Your answer should be only the lines below from the one with "1.10 | 1.28 |" to the one with "A: The isotropic", repeated exactly, ends included.

● ● ●

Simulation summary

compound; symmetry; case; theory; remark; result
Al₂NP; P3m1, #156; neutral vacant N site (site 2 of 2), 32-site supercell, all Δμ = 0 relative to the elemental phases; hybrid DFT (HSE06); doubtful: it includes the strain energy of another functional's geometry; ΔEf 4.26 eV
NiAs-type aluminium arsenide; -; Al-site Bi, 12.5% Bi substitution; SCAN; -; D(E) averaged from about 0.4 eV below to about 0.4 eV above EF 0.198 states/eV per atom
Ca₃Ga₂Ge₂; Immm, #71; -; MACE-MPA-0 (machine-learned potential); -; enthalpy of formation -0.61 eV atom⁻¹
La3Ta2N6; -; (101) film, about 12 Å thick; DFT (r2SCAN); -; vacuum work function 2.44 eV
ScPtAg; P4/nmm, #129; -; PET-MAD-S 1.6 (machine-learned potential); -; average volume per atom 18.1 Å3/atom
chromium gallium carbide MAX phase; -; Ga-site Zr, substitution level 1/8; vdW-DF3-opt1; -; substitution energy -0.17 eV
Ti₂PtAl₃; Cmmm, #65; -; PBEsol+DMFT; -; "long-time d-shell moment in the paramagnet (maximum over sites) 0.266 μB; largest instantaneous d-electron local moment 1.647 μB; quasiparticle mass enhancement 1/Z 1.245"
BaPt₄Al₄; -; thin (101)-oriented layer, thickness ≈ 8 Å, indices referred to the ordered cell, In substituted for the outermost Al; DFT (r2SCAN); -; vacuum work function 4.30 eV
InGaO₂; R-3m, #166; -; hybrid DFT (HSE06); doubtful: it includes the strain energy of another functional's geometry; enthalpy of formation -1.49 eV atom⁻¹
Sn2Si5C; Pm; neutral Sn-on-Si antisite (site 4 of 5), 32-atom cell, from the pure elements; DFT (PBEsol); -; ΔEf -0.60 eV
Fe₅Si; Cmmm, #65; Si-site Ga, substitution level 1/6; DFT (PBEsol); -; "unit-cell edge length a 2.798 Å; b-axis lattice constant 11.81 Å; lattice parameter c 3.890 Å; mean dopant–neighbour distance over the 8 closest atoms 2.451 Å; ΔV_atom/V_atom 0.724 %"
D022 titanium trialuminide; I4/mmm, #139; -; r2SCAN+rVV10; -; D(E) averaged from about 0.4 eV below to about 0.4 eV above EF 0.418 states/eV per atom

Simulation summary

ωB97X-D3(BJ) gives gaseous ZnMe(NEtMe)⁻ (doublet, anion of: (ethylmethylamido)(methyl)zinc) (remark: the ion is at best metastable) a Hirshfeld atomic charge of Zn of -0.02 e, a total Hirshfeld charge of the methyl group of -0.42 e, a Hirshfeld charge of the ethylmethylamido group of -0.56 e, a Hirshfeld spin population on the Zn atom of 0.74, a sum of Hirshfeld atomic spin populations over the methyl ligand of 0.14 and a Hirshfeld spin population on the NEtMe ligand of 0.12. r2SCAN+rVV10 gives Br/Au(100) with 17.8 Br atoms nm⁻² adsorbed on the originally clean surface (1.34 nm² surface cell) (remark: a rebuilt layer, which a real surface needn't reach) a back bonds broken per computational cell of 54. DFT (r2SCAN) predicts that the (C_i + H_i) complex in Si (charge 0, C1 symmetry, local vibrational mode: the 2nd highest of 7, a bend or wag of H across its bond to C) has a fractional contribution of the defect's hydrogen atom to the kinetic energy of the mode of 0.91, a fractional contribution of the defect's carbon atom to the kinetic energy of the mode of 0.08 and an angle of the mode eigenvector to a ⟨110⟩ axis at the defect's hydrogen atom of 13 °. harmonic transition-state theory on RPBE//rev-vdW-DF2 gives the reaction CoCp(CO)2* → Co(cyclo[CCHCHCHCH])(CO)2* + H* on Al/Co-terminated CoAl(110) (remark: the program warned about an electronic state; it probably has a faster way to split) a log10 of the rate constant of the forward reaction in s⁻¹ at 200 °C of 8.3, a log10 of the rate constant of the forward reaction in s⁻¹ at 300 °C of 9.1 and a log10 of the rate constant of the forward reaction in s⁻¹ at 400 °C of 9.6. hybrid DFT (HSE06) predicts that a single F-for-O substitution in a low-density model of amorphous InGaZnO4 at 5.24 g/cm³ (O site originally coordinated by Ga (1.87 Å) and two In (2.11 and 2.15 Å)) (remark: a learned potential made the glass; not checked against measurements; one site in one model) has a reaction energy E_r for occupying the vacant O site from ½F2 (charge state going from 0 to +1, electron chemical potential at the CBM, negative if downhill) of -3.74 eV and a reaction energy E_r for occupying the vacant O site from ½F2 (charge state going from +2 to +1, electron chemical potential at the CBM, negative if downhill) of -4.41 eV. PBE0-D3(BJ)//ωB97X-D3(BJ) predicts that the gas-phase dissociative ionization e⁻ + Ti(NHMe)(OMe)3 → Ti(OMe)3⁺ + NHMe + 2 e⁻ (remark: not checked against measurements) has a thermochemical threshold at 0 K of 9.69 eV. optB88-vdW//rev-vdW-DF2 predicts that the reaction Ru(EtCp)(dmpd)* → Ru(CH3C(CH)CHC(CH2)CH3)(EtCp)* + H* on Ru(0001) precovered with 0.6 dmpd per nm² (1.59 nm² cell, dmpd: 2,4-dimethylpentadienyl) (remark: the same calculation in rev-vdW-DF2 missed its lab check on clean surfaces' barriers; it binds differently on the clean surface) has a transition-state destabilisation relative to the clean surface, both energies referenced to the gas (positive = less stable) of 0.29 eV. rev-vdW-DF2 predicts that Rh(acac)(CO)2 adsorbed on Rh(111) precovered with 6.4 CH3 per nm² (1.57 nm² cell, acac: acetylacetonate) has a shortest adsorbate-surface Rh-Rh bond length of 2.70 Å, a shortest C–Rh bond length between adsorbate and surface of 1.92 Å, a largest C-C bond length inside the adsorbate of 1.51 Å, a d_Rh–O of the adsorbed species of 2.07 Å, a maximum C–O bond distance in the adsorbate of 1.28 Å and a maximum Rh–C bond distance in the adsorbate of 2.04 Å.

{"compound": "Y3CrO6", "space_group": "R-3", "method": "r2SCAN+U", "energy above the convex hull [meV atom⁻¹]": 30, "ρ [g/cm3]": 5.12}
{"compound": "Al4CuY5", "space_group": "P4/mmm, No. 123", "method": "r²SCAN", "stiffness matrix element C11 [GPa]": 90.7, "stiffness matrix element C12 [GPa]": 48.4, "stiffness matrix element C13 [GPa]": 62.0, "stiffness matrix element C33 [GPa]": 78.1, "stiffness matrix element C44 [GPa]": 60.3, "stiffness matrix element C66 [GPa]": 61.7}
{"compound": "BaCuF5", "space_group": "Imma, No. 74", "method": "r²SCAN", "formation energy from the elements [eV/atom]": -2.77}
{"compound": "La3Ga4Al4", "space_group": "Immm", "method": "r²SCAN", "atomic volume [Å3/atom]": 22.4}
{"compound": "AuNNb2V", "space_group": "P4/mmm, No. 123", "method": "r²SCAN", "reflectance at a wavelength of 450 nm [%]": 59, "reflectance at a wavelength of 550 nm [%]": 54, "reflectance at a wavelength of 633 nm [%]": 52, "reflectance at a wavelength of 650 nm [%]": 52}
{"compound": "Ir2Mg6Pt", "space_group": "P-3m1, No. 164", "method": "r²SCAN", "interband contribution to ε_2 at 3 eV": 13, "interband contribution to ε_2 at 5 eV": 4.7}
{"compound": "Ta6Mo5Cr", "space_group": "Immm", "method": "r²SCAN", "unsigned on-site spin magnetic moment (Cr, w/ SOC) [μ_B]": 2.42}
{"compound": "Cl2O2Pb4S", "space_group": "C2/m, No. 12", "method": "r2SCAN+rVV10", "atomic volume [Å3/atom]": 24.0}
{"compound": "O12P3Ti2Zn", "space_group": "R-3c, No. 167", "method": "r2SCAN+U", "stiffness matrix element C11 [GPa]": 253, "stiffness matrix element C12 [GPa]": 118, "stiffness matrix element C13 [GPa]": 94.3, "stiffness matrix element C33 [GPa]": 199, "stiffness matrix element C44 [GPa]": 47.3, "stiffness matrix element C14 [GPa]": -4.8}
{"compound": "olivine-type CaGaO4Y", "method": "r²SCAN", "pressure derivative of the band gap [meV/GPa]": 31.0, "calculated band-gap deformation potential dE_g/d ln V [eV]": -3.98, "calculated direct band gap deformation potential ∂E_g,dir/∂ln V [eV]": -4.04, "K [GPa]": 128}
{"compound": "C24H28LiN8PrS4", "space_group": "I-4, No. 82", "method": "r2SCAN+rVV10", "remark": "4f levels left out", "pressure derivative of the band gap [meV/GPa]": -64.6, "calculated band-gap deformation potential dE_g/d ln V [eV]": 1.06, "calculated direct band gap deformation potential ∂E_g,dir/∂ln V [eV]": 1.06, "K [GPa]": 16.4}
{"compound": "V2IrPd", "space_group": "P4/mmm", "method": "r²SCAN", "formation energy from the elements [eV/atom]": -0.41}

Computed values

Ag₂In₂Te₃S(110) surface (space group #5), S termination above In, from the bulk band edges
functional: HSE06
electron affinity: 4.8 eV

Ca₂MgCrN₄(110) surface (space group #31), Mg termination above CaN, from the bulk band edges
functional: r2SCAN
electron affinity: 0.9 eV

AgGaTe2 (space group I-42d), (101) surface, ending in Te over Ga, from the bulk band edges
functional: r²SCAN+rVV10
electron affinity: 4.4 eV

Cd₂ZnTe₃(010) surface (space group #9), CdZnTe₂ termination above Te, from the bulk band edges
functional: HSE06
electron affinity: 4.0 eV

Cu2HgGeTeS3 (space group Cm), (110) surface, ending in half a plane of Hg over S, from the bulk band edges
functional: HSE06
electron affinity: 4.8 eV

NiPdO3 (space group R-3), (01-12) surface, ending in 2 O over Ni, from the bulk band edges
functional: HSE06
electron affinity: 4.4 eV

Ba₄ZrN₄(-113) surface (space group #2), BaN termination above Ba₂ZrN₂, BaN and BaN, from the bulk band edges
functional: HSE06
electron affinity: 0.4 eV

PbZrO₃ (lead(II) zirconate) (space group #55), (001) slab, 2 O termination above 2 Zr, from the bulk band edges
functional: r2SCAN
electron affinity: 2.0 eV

● ● ●

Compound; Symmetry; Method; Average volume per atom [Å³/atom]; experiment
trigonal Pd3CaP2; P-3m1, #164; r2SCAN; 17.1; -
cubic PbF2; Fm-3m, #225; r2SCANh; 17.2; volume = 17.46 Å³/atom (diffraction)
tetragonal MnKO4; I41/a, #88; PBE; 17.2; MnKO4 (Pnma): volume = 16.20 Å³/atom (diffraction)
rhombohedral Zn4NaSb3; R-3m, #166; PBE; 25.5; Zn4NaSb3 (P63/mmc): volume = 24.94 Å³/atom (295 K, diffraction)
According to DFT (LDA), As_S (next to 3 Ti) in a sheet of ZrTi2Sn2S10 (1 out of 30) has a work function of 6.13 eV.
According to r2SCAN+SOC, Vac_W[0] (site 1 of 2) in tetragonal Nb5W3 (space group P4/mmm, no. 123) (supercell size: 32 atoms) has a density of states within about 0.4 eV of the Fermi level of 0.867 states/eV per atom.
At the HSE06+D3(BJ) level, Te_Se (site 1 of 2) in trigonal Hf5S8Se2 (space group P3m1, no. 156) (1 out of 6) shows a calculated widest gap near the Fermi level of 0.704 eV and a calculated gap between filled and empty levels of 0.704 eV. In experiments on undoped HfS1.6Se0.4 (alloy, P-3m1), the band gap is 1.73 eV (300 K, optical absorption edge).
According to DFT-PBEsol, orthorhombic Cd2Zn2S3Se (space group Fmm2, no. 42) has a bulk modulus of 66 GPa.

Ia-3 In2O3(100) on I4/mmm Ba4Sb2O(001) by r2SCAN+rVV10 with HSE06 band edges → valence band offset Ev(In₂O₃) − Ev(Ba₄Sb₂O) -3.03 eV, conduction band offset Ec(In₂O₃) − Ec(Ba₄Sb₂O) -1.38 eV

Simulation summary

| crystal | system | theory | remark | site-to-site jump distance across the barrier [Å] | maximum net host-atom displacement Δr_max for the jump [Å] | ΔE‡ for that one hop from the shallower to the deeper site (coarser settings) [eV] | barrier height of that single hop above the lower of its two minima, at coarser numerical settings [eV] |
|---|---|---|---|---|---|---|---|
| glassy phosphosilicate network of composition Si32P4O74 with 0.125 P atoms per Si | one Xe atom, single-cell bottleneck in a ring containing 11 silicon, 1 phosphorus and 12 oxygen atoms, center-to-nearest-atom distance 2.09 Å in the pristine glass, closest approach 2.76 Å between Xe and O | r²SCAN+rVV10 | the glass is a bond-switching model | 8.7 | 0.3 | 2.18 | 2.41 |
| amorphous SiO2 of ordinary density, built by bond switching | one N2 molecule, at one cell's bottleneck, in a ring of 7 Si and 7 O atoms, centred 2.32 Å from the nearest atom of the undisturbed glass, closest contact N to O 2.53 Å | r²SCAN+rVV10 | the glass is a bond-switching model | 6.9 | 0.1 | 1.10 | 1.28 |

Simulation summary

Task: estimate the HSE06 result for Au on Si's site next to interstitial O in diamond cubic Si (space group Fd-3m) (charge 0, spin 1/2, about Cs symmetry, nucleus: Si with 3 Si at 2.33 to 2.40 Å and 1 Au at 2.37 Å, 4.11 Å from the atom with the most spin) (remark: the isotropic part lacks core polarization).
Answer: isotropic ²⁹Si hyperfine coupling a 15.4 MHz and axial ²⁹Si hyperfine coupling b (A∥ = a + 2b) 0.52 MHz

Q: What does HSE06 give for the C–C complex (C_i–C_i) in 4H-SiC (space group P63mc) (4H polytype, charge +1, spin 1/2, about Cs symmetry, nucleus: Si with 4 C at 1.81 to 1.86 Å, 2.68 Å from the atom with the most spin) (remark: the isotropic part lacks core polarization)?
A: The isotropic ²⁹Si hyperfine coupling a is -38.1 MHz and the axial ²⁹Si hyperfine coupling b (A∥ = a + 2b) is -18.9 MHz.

● ● ●

EXERCISE ANSWER —
| amorphous SiO2 of ordinary density, built by bond switching | one N2 molecule, at one cell's bottleneck, in a ring of 7 Si and 7 O atoms, centred 2.32 Å from the nearest atom of the undisturbed glass, closest contact N to O 2.53 Å | r²SCAN+rVV10 | the glass is a bond-switching model | 6.9 | 0.1 | 1.10 | 1.28 |

Simulation summary

Task: estimate the HSE06 result for Au on Si's site next to interstitial O in diamond cubic Si (space group Fd-3m) (charge 0, spin 1/2, about Cs symmetry, nucleus: Si with 3 Si at 2.33 to 2.40 Å and 1 Au at 2.37 Å, 4.11 Å from the atom with the most spin) (remark: the isotropic part lacks core polarization).
Answer: isotropic ²⁹Si hyperfine coupling a 15.4 MHz and axial ²⁹Si hyperfine coupling b (A∥ = a + 2b) 0.52 MHz

Q: What does HSE06 give for the C–C complex (C_i–C_i) in 4H-SiC (space group P63mc) (4H polytype, charge +1, spin 1/2, about Cs symmetry, nucleus: Si with 4 C at 1.81 to 1.86 Å, 2.68 Å from the atom with the most spin) (remark: the isotropic part lacks core polarization)?
A: The isotropic ²⁹Si hyperfine coupling a is -38.1 MHz and the axial ²⁹Si hyperfine coupling b (A∥ = a + 2b) is -18.9 MHz.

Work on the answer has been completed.